In the Asia-Pacific region alone, a staggering US$5.8 trillion is projected to transition between generations of UHNW and HNW families by 2030, according to McKinsey. Singapore, in particular, has solidified its status as a strategic hub for managing this transition, with more ultra-wealthy families establishing family offices in the city-state.

“The expectations of family offices are evolving rapidly,” notes Evonne Tan, Head of Barclays Private Bank in Singapore. Today’s families are adopting a global lens—seeking investment solutions that span generations and jurisdictions.

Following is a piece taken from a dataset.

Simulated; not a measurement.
{"material": "α-FeSi₂ on InGaP₂(110)", "family": "semiconductors under one contact", "design": {"semiconductor": "InGaP2", "face": "(110)", "contact": "alpha-FeSi2"}, "name": "α-FeSi₂ on InGaP₂(110)", "semiconductor": "InGaP2", "semiconductor_face": "(110)", "contact": "alpha-FeSi2", "contact_structure": "tetragonal", "contact_space_group": "P4/mmm", "spin": "none, so any magnetic order is left out", "terminating_element": null, "segregated_element": null, "method": "Periodic cells of alternating semiconductor and contact, each with two interfaces and its own orientation of the contact, which takes the strain. The learned potential PET-MAD chose each cell's endings and arrangement. Our DFT code then relaxed all but the semiconductor's middle in r²SCAN (PAW, 480 eV). A barrier joins r²SCAN's Fermi level to the bulk's HSE06 band edges through the electrostatic potential in that middle, with spin–orbit coupling in the valence edge. It and the interface energy are means of the cell's two interfaces. The interface energy is against the bulk semiconductor and the strained contact, whose strain energy is the learned potential's, at the chemical potentials given, which are in the middle of any range that is left free, and against the pure element for any added atoms. That with no reservoir has each cell at the potentials that favour it least, of those that the two crystals allow with the difference between the two mixed elements held as given. A relaxation has settled once its forces are under 0.12 eV/Å and the next step promises under 0.03 eV, or once they are under 0.35 eV/Å and two steps have gained under 0.03 eV.", "check_against_measurements": {"summary": "The calculated electron barriers were compared with 84 published values, for cleanly laid metals and a few silicides on 16 semiconductors, and their difference between two semiconductors under one contact was 0.42 eV off (root mean square), or 0.38 eV without two partly finished cases. Diamond, SiC, GaN and ZnO were then set aside, as their barriers had been 0.6 to 1.2 eV off in separate checks of changing the contact, and on the other eleven it was 0.30 eV off, against 0.58 eV for predicting none, with barriers that were 0.16 eV too low on average, and nearly 0.4 eV on ZnS, ZnTe and CdTe. The difference between two contacts on one III–V crystal was worse than predicting none, and so was that between two nitrides or other such compounds on Si or Ge. On Ge, counting a later comparison, six of the seven contacts that were calculated under 0.35 eV measure 0.49 to 0.60. The ordered alloys, InAs, GaSb, AlSb, AlP, BP, BAs, BeTe, CdSe, the polar faces of CdS, compound contacts on any of these but Si and Ge, hole barriers, interface energies and the effect of changing the face are unchecked.", "properties": {"electron barrier": {"bar": "missed, with an error in a change of 0.42 eV, against a bar of 0.40 and 1.50 for predicting no change, once two partly finished cases are counted", "least_change_taken_as_resolved": "0.45 eV"}}, "failed": {"a barrier's change between two contacts on one III–V crystal": "an error in a change of 0.22 eV, against a bar of 0.40 and 0.17 for predicting no change", "a barrier's change between two nitrides or other such compounds on Si or Ge": "an error in a change of 0.36 eV, against a bar of 0.40 and 0.26 for predicting no change"}}, "notes": ["every interface is clean and at 0 K; the search lets the outer 3 to 4 Å of each crystal mix, which for a reactive metal can take up most or all of the contact, as that may be only 11 Å thick", "the search is short and can miss the lowest arrangement, and the barriers have no image lowering or band bending", "the k-mesh is shifted to leave out the zone's centre, so states at a band's very edge aren't sampled; a negative barrier means that the Fermi level lies in the band, and its size is rough", "VASP supplied the band edges' small steps from the k-mesh to the true extrema, and the spin–orbit shift", "the two mixed elements' chemical potentials differ as the energies of formation of InP and GaP do, or as nearly as the contact allows", "InGaP₂ is an ordered crystal, which stands for the alloy with equal parts"], "caution": "Some of these results are doubtful; see the notes after them.", "electron_barrier_eV": 0.93, "hole_barrier_eV": 0.8, "hse06_band_gap_eV": 1.73, "interface_energy_J_per_m2": 1.6, "interface_energy_with_no_reservoir_J_per_m2": 2.06, "values_are": "means over the cells", "cells_without_a_result": 0, "barrier_standard_error_eV": 0.08, "barrier_standard_error_is": "from these cells' scatter", "chemical_potentials_against_the_elements_eV": {"In": -0.35, "Ga": -0.64, "P": -0.35, "Fe": -0.32, "Si": -0.16}, "cells": [{"contact_face": "(101)", "contact_strains_percent": [-0.6, -0.9], "area_angstrom2": 45.7, "formula": "Fe18Ga12In11P26Si30", "electron_barrier_eV": 1.14, "hole_barrier_eV": 0.6, "interface_energy_J_per_m2": 1.53, "rough_electron_barriers_at_the_semiconductors_upper_and_lower_faces_from_the_field_in_its_middle_eV": [0.95, 1.32], "k_mesh": [6, 4, 1], "largest_force_eV_per_angstrom": 0.082, "relaxation_settled": true, "thickest_mixed_layer_angstrom": 0.0, "contact_atoms": 48, "contact_atoms_over_3.6_angstrom_from_the_semiconductors": 25, "structure_from_the_learned_potential": {"lattice_angstrom": [[0.0, 5.714, 0.0], [-8.004, 0.0, 0.0], [2.65, 0.227, 36.613]], "species": ["Si", "Si", "Si", "Fe", "Fe", "Fe", "Si", "Si", "Si", "Si", "Si", "Si", "Fe", "Fe", "Fe", "P", "P", "P", "P", "Ga", "Ga", "In", "In", "P", "P", "Ga", "P", "Ga", "P", "P", "In", "P", "In", "Ga", "P", "Ga", "P", "P", "In", "P", "In", "Ga", "P", "Ga", "P", "P", "In", "P", "In", "Ga", "P", "Ga", "P", "P", "P", "In", "In", "Ga", "Ga", "P", "P", "In", "P", "P", "Fe", "Fe", "Fe", "Si", "Si", "Si", "Si", "Si", "Si", "Fe", "Fe", "Fe", "Si", "Si", "Si", "Si", "Si", "Si", "Fe", "Fe", "Fe", "Si", "Si", "Si", "Si", "Si", "Si", "Fe", "Fe", "Fe", "Si", "Si", "Si"], "cartesian_positions_angstrom": [[-0.036, 4.494, -15.223], [-5.365, 4.474, -15.219], [-2.707, 4.476, -15.217], [-4.036, 2.623, -14.753], [-6.706, 2.695, -14.704], [-1.37, 2.695, -14.704], [-0.035, 0.846, -14.132], [-5.402, 0.794, -14.088], [-2.672, 0.794, -14.08], [-5.303, 3.147, -12.784], [-2.772, 3.134, -12.777], [-0.036, 3.257, -12.76], [-4.045, 1.245, -12.43], [-6.708, 1.468, -12.358], [-1.359, 1.467, -12.353], [-4.028, 4.799, -11.941], [-0.031, 5.366, -11.932], [-6.053, 1.292, -10.17], [-1.941, 1.286, -10.152], [-3.995, 5.775, -9.802], [-7.998, 5.712, -9.623], [-5.974, 2.804, -8.119], [-2.028, 2.809, -8.115], [-4.003, 4.384, -7.936], [-7.999, 4.272, -7.84], [-4.002, 0.0, -6.003], [-6.003, 1.308, -6.003], [0.0, 0.0, -6.003], [-2.001, 1.308, -6.003], [-4.002, 4.406, -4.002], [-6.003, 2.857, -4.002], [0.0, 4.406, -4.002], [-2.001, 2.857, -4.002], [-4.002, 0.0, -2.001], [-6.003, 1.308, -2.001], [0.0, 0.0, -2.001], [-2.001, 1.308, -2.001], [-4.002, 4.406, 0.0], [-6.003, 2.857, 0.0], [0.0, 4.406, 0.0], [-2.001, 2.857, 0.0], [-4.002, 0.0, 2.001], [-6.003, 1.308, 2.001], [0.0, 0.0, 2.001], [-2.001, 1.308, 2.001], [-4.002, 4.406, 4.002], [-6.003, 2.857, 4.002], [0.0, 4.406, 4.002], [-2.001, 2.857, 4.002], [-4.002, 0.0, 6.003], [-6.003, 1.308, 6.003], [0.0, 0.0, 6.003], [-2.001, 1.308, 6.003], [-0.003, 4.312, 7.861], [-4.012, 4.391, 7.98], [-2.045, 2.801, 8.099], [-5.973, 2.792, 8.11], [-0.007, 5.841, 9.599], [-3.99, 5.595, 10.0], [-1.946, 1.311, 10.208], [-6.071, 1.296, 10.222], [-0.048, 3.902, 11.367], [-2.804, 3.96, 11.819], [-5.317, 3.949, 11.84], [-1.52, 2.054, 12.391], [-6.577, 2.046, 12.399], [-4.05, 2.315, 12.594], [-0.051, 0.379, 12.886], [-2.746, 5.983, 12.972], [-5.36, 5.976, 12.981], [-0.051, 2.728, 14.066], [-5.416, 2.733, 14.271], [-2.688, 2.73, 14.275], [-1.385, 0.9, 14.81], [-4.053, 0.848, 14.824], [-6.722, 0.902, 14.816], [-0.048, 4.771, 15.267], [-2.7, 4.776, 15.358], [-5.403, 4.777, 15.361], [-2.716, 1.488, 16.618], [-5.39, 1.488, 16.62], [-0.051, 1.497, 16.596], [-4.054, 5.373, 17.19], [-6.728, 5.362, 17.167], [-1.379, 5.36, 17.163], [-2.716, 3.534, 17.733], [-5.387, 3.536, 17.731], [-0.05, 3.531, 17.718], [-2.716, 5.962, 18.996], [-5.393, 5.968, 19.002], [-0.05, 5.965, 18.99], [-4.055, 4.138, 19.538], [-6.724, 4.14, 19.534], [-1.384, 4.138, 19.532], [-2.728, 2.289, 20.115], [-5.389, 2.307, 20.12], [-0.04, 2.288, 20.113]]}, "structure_relaxed_in_r2scan": {"lattice_angstrom": [[0.0, 5.714, 0.0], [-8.004, 0.0, 0.0], [2.649, 0.302, 36.685]], "species": ["Si", "Si", "Si", "Fe", "Fe", "Fe", "Si", "Si", "Si", "Si", "Si", "Si", "Fe", "Fe", "Fe", "P", "P", "P", "P", "Ga", "Ga", "In", "In", "P", "P", "Ga", "P", "Ga", "P", "P", "In", "P", "In", "Ga", "P", "Ga", "P", "P", "In", "P", "In", "Ga", "P", "Ga", "P", "P", "In", "P", "In", "Ga", "P", "Ga", "P", "P", "P", "In", "In", "Ga", "Ga", "P", "P", "In", "P", "P", "Fe", "Fe", "Fe", "Si", "Si", "Si", "Si", "Si", "Si", "Fe", "Fe", "Fe", "Si", "Si", "Si", "Si", "Si", "Si", "Fe", "Fe", "Fe", "Si", "Si", "Si", "Si", "Si", "Si", "Fe", "Fe", "Fe", "Si", "Si", "Si"], "cartesian_positions_angstrom": [[-0.032, 4.47, -15.241], [-5.364, 4.449, -15.24], [-2.703, 4.448, -15.239], [-4.035, 2.606, -14.769], [-6.705, 2.66, -14.744], [-1.363, 2.66, -14.743], [-0.031, 0.817, -14.128], [-5.418, 0.776, -14.108], [-2.651, 0.775, -14.104], [-5.304, 3.135, -12.784], [-2.763, 3.128, -12.783], [-0.031, 3.223, -12.753], [-4.039, 1.25, -12.491], [-6.703, 1.448, -12.378], [-1.36, 1.446, -12.374], [-4.025, 4.801, -11.964], [-0.03, 5.344, -11.929], [-6.047, 1.299, -10.153], [-1.949, 1.295, -10.136], [-3.997, 5.784, -9.804], [-7.999, 5.735, -9.611], [-5.971, 2.811, -8.101], [-2.032, 2.817, -8.096], [-4.004, 4.392, -7.939], [-8.001, 4.276, -7.841], [-4.002, 0.0, -6.003], [-6.003, 1.308, -6.003], [0.0, 0.0, -6.003], [-2.001, 1.308, -6.003], [-4.002, 4.406, -4.002], [-6.003, 2.857, -4.002], [0.0, 4.406, -4.002], [-2.001, 2.857, -4.002], [-4.002, 0.0, -2.001], [-6.003, 1.308, -2.001], [0.0, 0.0, -2.001], [-2.001, 1.308, -2.001], [-4.002, 4.406, 0.0], [-6.003, 2.857, 0.0],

There’s also a marked shift towards a more structured and professional approach to managing investments. Families now expect their managers to go beyond performance metrics and clearly articulate investment philosophies, risk frameworks, and strategies.

Another growing priority is sustainability. “More families are integrating ESG principles and impact strategies into their portfolios,” says Tan. “They’re not just looking for products—they want actionable insights on how to align their investments with their long-term sustainability goals.”

Ken Sze, Head of Investments Asia at Barclays Private Bank, adds, “Our goal is to be a lasting partner—not just for clients today, but for their families and future generations.”

Tan concludes, “By combining global expertise, transparent pricing, and tailored advice, Barclays is positioned to meet the sophisticated needs of family offices worldwide.”